The Way is a road movie with a difference. Martin Sheen plays Tom, a widowed Californian ophthalmologist whose son, Daniel, yes played by Estevez but not in the way you think, dropped out of education and decided to “go see the world” much to his father’s annoyance. Like all good doctors, Tom is on the golf course when he gets a call from a French police captain, saying that Daniel has been killed on a trek in the Pyrenees and could Tom come to take his son back home. Tom travels to France, meets the police captain and discovers that his son was on the first day of walking a famous pilgrimage, The Camino de Santiago (The Way of St James) when he got caught in a storm and was killed. Overnight, Tom decides to have Daniel’s body cremated there in France and he would complete the pilgrimage that Daniel started, using Daniel’s backpack and taking the ashes with him, all 800 km of it to the cathedral of Santiago de Compostela in Galicia in northwestern Spain, where tradition has it that the remains of St James are buried.
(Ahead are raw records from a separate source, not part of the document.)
Task: estimate the MACE-MPA-0 (machine-learned potential) result for CoPt3Cu5 [Fmm2].
Answer: transverse wave speed cT in a polycrystalline solid 2.073 km s⁻¹ and Debye temperature from elastic constants 292.8 K

Task: estimate the r2SCAN meta-GGA result for Zr4Si5Ge3 [Cm].
Answer: transverse wave speed cT in a polycrystalline solid 4.009 km s⁻¹ and Debye temperature from elastic constants 509.4 K

Q: What does MACE-MPA-0 (machine-learned potential) give for WCo2Pt [Cmcm]?
A: The transverse wave speed cT in a polycrystalline solid is 2.989 km s⁻¹ and the Debye temperature from elastic constants is 422.1 K.

Q: What does PET-MAD-S 1.6 (machine-learned potential) give for SrCa3Sc2Ag8Ge6 [Fmm2]?
A: The transverse wave speed cT in a polycrystalline solid is 2.030 km s⁻¹ and the Debye temperature from elastic constants is 243.6 K.

Task: estimate the PET-OMat-S (machine-learned potential) result for Pd2NiPt3Si4 [Amm2].
Answer: transverse wave speed cT in a polycrystalline solid 1.767 km s⁻¹ and Debye temperature from elastic constants 246.3 K

Q: What does PET-OMat-S+D3(BJ) (machine-learned potential) give for Cu2AgTaSSe3 [Cm]?
A: The transverse wave speed cT in a polycrystalline solid is 1.698 km s⁻¹ and the Debye temperature from elastic constants is 197.9 K.

Task: estimate the GGA-PBEsol result for RbLiZnO2 [C2/m].
Answer: transverse wave speed cT in a polycrystalline solid 2.561 km s⁻¹ and Debye temperature from elastic constants 357.2 K

Task: estimate the r2SCAN meta-GGA result for Y6Zn3SiGe2 [C2/m].
Answer: transverse wave speed cT in a polycrystalline solid 2.502 km s⁻¹ and Debye temperature from elastic constants 295.8 K

Q: What does PET-OMat-S+D3(BJ) (machine-learned potential) give for Al3GaSe4TeS [Pm]?
A: The transverse wave speed cT in a polycrystalline solid is 2.236 km s⁻¹ and the Debye temperature from elastic constants is 245.1 K.

Task: estimate the GGA-PBEsol result for CoPd4Ni3 [P3m1].
Answer: transverse wave speed cT in a polycrystalline solid 2.602 km s⁻¹ and Debye temperature from elastic constants 373.1 K

Task: estimate the PET-MAD-S 1.6 (machine-learned potential) result for Cu3IrIn8 [Pm-3m].
Answer: transverse wave speed cT in a polycrystalline solid 1.860 km s⁻¹ and Debye temperature from elastic constants 225.0 K

Task: estimate the MACE-MPA-0 (machine-learned potential) result for Ti5VPd3 [Fmm2].
Answer: transverse wave speed cT in a polycrystalline solid 2.537 km s⁻¹ and Debye temperature from elastic constants 339.5 K

Task: estimate the MACE-MPA-0 (machine-learned potential) result for TaRhCu2Ni2 [Imm2].
Answer: transverse wave speed cT in a polycrystalline solid 2.799 km s⁻¹ and Debye temperature from elastic constants 400.6 K

Task: estimate the GGA-PBEsol result for AlIn3N4 [Amm2].
Answer: transverse wave speed cT in a polycrystalline solid 3.000 km s⁻¹ and Debye temperature from elastic constants 408.3 K

Task: estimate the EAM (force field) result for FePd4Co3Pt [Cm].
Answer: transverse wave speed cT in a polycrystalline solid 2.301 km s⁻¹ and Debye temperature from elastic constants 325.7 K

Q: What does GGA-PBEsol give for ZnHg3S2Se2 [C2]?
A: The transverse wave speed cT in a polycrystalline solid is 1.577 km s⁻¹ and the Debye temperature from elastic constants is 179.8 K.

Q: What does GGA-PBEsol give for VHfTaO6 [P4_2nm]?
A: The transverse wave speed cT in a polycrystalline solid is 3.452 km s⁻¹ and the Debye temperature from elastic constants is 510.5 K.

Q: What does PET-OMAD-S (machine-learned potential) give for BaSrGeAs2 [P2_1]?
A: The transverse wave speed cT in a polycrystalline solid is 2.042 km s⁻¹ and the Debye temperature from elastic constants is 220.4 K.

Q: What does PET-OMat-S (machine-learned potential) give for Hf2Bi3Sb3 [Cm]?
A: The transverse wave speed cT in a polycrystalline solid is 1.528 km s⁻¹ and the Debye temperature from elastic constants is 170.2 K.

Task: estimate the PET-OMat-S (machine-learned potential) result for Sc2Hf5ZrN8 [I4/mmm].
Answer: transverse wave speed cT in a polycrystalline solid 3.841 km s⁻¹ and Debye temperature from elastic constants 558.9 K

Q: What does GGA-PBEsol give for GaAl4N5 [Immm]?
A: The transverse wave speed cT in a polycrystalline solid is 6.550 km s⁻¹ and the Debye temperature from elastic constants is 1052 K.

Q: What does MACE-MPA-0 (machine-learned potential) give for Sc2Pt10SbAs [I4/mmm]?
A: The transverse wave speed cT in a polycrystalline solid is 1.957 km s⁻¹ and the Debye temperature from elastic constants is 253.8 K.

Task: estimate the GGA-PBEsol result for YIn2Sc3Pd6 [Immm].
Answer: transverse wave speed cT in a polycrystalline solid 2.046 km s⁻¹ and Debye temperature from elastic constants 263.4 K

Q: What does PET-OMat-S (machine-learned potential) give for Cs3RbCd2Pb2 [Pm]?
A: The transverse wave speed cT in a polycrystalline solid is 1.002 km s⁻¹ and the Debye temperature from elastic constants is 90.58 K.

Along the way he meets fellow pilgrims, each with a reason for walking The Way. First there’s “Joost from Amsterdam” (Yorick van Wageningen) who was walking to lose weight for his brother’s third wedding, because he didn’t want to have to buy a new suit, but enjoying the food and the wine of the region too much. Joost tags along with Tom, even though Tom doesn’t want the company, as one of these chattery friendly types and, even though Tom keeps trying to get away from him at the start, their paths always cross until they end up walking together. At a hostel Tom meets Sarah (Deborah Kara Unger), a Canadian with a bitter attitude and an addiction to smoking, which she vows to give up once she reaches the feet of St James. They cross paths again further down the way and Sarah tags along with Joost, again annoying Tom. The last of their merry band of misfits, Jack (James Nesbitt – yes, I know, a lovely surprise) joins the group when he loses grip of the stick he was hitting his backpack with in a fit of anger and it nearly hits them. Jack is a writer who is walking The Way partly because he is a travel writer but also because he has writer’s block and needs to break it. As with all good road movies, things happen along the way, other people come and go, there are comedic events and tragic ones and, every now and then, just a glimpse of the orange-kagoule-clad Daniel on the road with his father as Tom learns that there is more to living than work and golf.
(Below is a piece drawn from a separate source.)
DFT-PBEsol gives the Ga_{Al}⁰ defect (site 1 of 4) in Al₄Ga₄P₇As (space group P3m1, trigonal) (48-atom cell) an average outward movement of the atoms coordinating the defect site of -0.006 Å and a maximum host-atom displacement of 0.008 Å.
DFT-PBEsol predicts that the Ti_{Nb}⁰ defect in NbTaTiC₃ (space group P3m1, trigonal) (24-atom cell) has an average outward movement of the atoms coordinating the defect site of -0.021 Å and a maximum host-atom displacement of 0.023 Å.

This was a great film. I don’t mean that this was a ground-breaking film, because it was never meant to be, but it was the film that I needed it to be on a wet and stormy night - it was comforting. The scenery was stunning and the cast and acting were, as you would expect, brilliant. Sheen encapsulated the single-mindedness of a grieving father, determined to make up for everything that he hadn’t said to his son, and the gentle kindness of Wageningen as Joost made the perfect foil for his gruffness. Nesbitt was perfect as the over-exuberant “James Joyce wannabe” Irish writer, as quick to forgive as he was to fight and Unger’s character of Sarah grew into a much more complex person than first thought. Something that I was really pleased, and quite surprised, about too was the fact that the story did not try to shoe-horn in any romantic interest for any of them. This was just four people, each with their own reasons, walking a pilgrimage together. It did exactly what I hoped it would do with the plotline and that left me at the end with a satisfied smile rather than disappointment or feeling like I wanted more from it because, sometimes, you don’t need to be challenged by a film, just left to enjoy it for what it is.